Open ro-la opened this issue 3 years ago • 7 comments

Surnames sorting in individual lists is not correct for surnames which contain nonenglish characters. For exampel surname KÖNIG is sorted at the end of the list and not as KONIG.

On my instalation I solved it with changing this line https://github.com/fisharebest/webtrees/blob/df016312e101eddafe2bcaf502b9644930c667f2/app/Module/IndividualListModule.php#L711 to new Expression('n_surname /*! COLLATE ' . $collation . ' */ AS n_surname'),

This bugreport is based on this discussion: https://www.webtrees.net/index.php/en/forum/help-for-release-2-1-x/37047-sorting-individual-list-is-different-in-table-list-list-style

ro-la avatar Jun 13 '22 12:06 ro-la

The existing line (utf8_bin) is there so that we can identify/count surnames that differ only by accents.

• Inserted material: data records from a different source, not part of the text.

Crystal, Symmetry, System, Method, Remark, Result
alpha-quartz silica, P3_221, "nearest-neighbor Mg_Si–H_i pair, charge -1, C1 symmetry, local vibrational mode: the 2nd highest of 3, a bend or wag of H across its bond to O, in a phonon gap", RPBE at r2SCAN's lattice, "its lab check passed, but had no case like this", "harmonic vibrational frequency (72-site supercell, single k-point) 1017 cm⁻¹"
"loss of one F atom from adsorbed SiF2I2 to the surface, forming SiFI2* and F*, on Si-terminated TiSi2 (C54) (111)", -, -, optB88-vdW//rev-vdW-DF2, not checked against measurements, energy of reaction with all species adsorbed separately -0.51 eV
"one K atom on suspended single-layer 1H-MoS2 with two adjacent S2 double vacancies, each an empty column", -, -, RPBE on r2SCAN+rVV10 geometries, the same calculation in r2SCAN+rVV10 missed its lab check, "E_b at the lowest-energy site, relative to the free atom (positive = bound) 2.54 eV; transition-state energy relative to the isolated atom, for passage through the sheet 3.14 eV; energy at the global minimum site vs. adatom on the pristine sheet -1.32 eV; energy relative to an adatom on the pristine sheet at the transition state for passing through 4.36 eV"
Be-Hf co-doped wurtzite GaN with 25% Be and 25% Hf on the cation sites, -, "no applied stress, one SQS realization with cell contents Ga24Be12Hf12N48", DFT-LDA, the same calculation in HSE06 missed its lab check, calculated energy gap (counting any defect levels) 2.1 eV
zb-Al0.67Sc0.33N:La with La on 4.17% of cation sites, -, "no applied stress, one SQS realization with cell contents Al30Sc16La2N48", HSE06 on r2SCAN+rVV10 geometries, not checked against measurements, "valence band top measured from that of the wurtzite phase, using anion alignment 0.02 eV; CBO with respect to the wurtzite phase (anion-aligned, positive if higher than in wurtzite) -0.53 eV"
single gas-phase pair of neutral Mn and Kr atoms, -, "lowest electronic state found, head-on collision, vs. center-of-mass energy", scalar-relativistic LDA, not checked against measurements, closest-approach distance at 1000 eV 0.567 Å; closest-approach distance at 3000 eV 0.3927 Å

For example, our query might return

KONIG - 70 individuals KÖNIG - 25 indivdiuals

If we changed the collation in the SQL statement, we'd get 95 individuals with whichever variation was found first.

Using collations only works on MySQL. Now that we also support Postgres and SQLite, we must do all these calculations in PHP. See #3459

fisharebest avatar Jun 13 '22 14:06 fisharebest

@ro-la

In this specific example the logic is correct as KONIG does not equals KÖNIG. This are two different names. In German KÖNIG equals KOENIG.

Sorting of names in German is described by DIN 5007 for namelists (e.g. phone book) in chapter 6.1.1.4.2

ghost avatar Jun 13 '22 17:06 ghost

@Lars1963 Now is König sorted at the end of the list together with other names which have an accented letter after "K". I want, that this name is sorted "somewhere" near other surnames which start with "Ko".

ro-la avatar Jun 13 '22 18:06 ro-la

Okay, did missunderstood you. Correct alphabetical sorting should be:

Göbel
Goethe
Göthe
Götz
Goldmann

ghost avatar Jun 13 '22 18:06 ghost

For example, our query might return

This, of course, depends on the current language.

In English Ö will sort the same as O. In German, Ö will sort the same as OE. In Swedish, Ö will sort as a separate letter, after Z.

I was thinking in English - sorry for the confusion.

fisharebest avatar Jun 13 '22 19:06 fisharebest

This, of course, depends on the current language.

And that makes senses.

@ro-la What language do you use? Which official sortingrules are correct for your language?

ghost avatar Jun 13 '22 20:06 ghost

What language do you use? Which official sortingrules are correct for your language?

My primary language is Slovak. My users use Czech, German (Austria), Hungarian. A typical family from former Empire Austria-Hungary.

In Slovak we do not have such strict norms for sorting like in German - OK I think we have, but we do not follow them strictly. According to our norm the accented letters should be sorted after the non accented. Mostly is accepted when accented letters have the same value as non accentend. Double letter "Ch" is always after "H". But we know, that very offten we have to look in the letter "C" :-) The double letter "Dz" and "Dž" are 1. not so common and 2. they sort automaticaly in the correct position.

@fisharebest As far as I understand the webtrees-code it is also a problem of the datatables component we use. I found these two articles: https://datatables.net/blog/2017-02-28 https://datatables.net/plug-ins/sorting/intl

The first article is a little bit outdated, but perhaps the second plugin could be a help.

On the other hand it is not such a big issue, and it seems to be quite a complex issue.